Smith has a record for violence, having twice been jailed for six years for serious assault.
Ten years ago he walked free from the High Court in Glasgow after being cleared of murdering Bellshill teenager David Ferguson.
Defence advocate Tony Graham described his background as ‘unfortunate’, but asked that he be given some credit for eventually admitting his guilt in this case.
Mr Graham told the court: “These are matters that will be considered gruesome by decent-minded individuals.
“However, my client has allowed the victim’s family some form of closure, removing the uncertainty and accepting responsibility.
“In this case there were no skeletal injuries and no puncture wounds to suggest the use of a blade.
“Mr Smith took a man’s life through the use of blunt force.
“Essentially it was a situation where two individuals well acquainted with each other came to blows and the excess blows led to a death.
“And although the background reports show my client has had an unfortunate life, he has a partner and children, and has pleaded guilty knowing he will get a considerable sentence and the impact tht will have on his own life.”
Solicitor-advocate Charles Ferguson, representing Shilliday, said his client was ‘repulsed and ashamed’ by his behaviour.
He described Shilliday as a hard-working family man who had at an early stage indicated he would plead guilty to helping cover up the murder.
Lady Stacey gave Smith the mandatory life sentence for murder and ordered him to serve 18 years before he can be considered for parole.
She told him: “You killed Graeme Ferry and instead of trying to get help for him you moved his body then moved it again and buried it.
“I accept that in September you told the police what you had done and assisted them in finding the body.

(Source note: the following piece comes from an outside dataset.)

Calculated properties

At the rev-vdW-DF2 level, a sheet of PbBr2 (P63mc) (1L) shows an electron affinity (EA) of 4.41 eV. According to GGA-PBE, ordered Sn0.5Si0.5O2(010) (Cmmm) (film thickness 9.8 Å) has a γ_surf of 1.15 J/m2. According to DFT-LDA, Ge2SiC(11-20) (P3m1) (film thickness 7.1 Å) has a valence band maximum below the vacuum level of 4.54 eV. At the r²SCAN level, GeC5Si2 (Cm) shows a formation energy from the elements of 0.22 eV/atom.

“That avoided the need for a trial and I reduce the sentence from 20 years because of your guilty plea.”
The judge told Shilliday: “You assisted in concealing the body and let Mr Ferry’s family and friends wonder what had happened to him for several months.
“By saying nothing you increased the terrible stress they were suffering.”
Shilliday’s jail stretch was cut from six years to five because of his guilty plea.
Both sentences were backdated to September as the pair have been in jail since then.
After the case John Dunn, procurator fiscal for the West of Scotland, said: “Graeme Ferry was violently murdered by Garry Smith who was then assisted by Andrew Shilliday in a futile attempt to cover up this heinous act.
“Taking the life of another is the most serious crime and must come with the most serious consequences as today’s sentences demonstrate.
“I would like to express my sincere condolences to Mr Ferry’s family and friends, and especially to his mother. I cannot imagine the mental anguish she has suffered because of the actions of these two men.”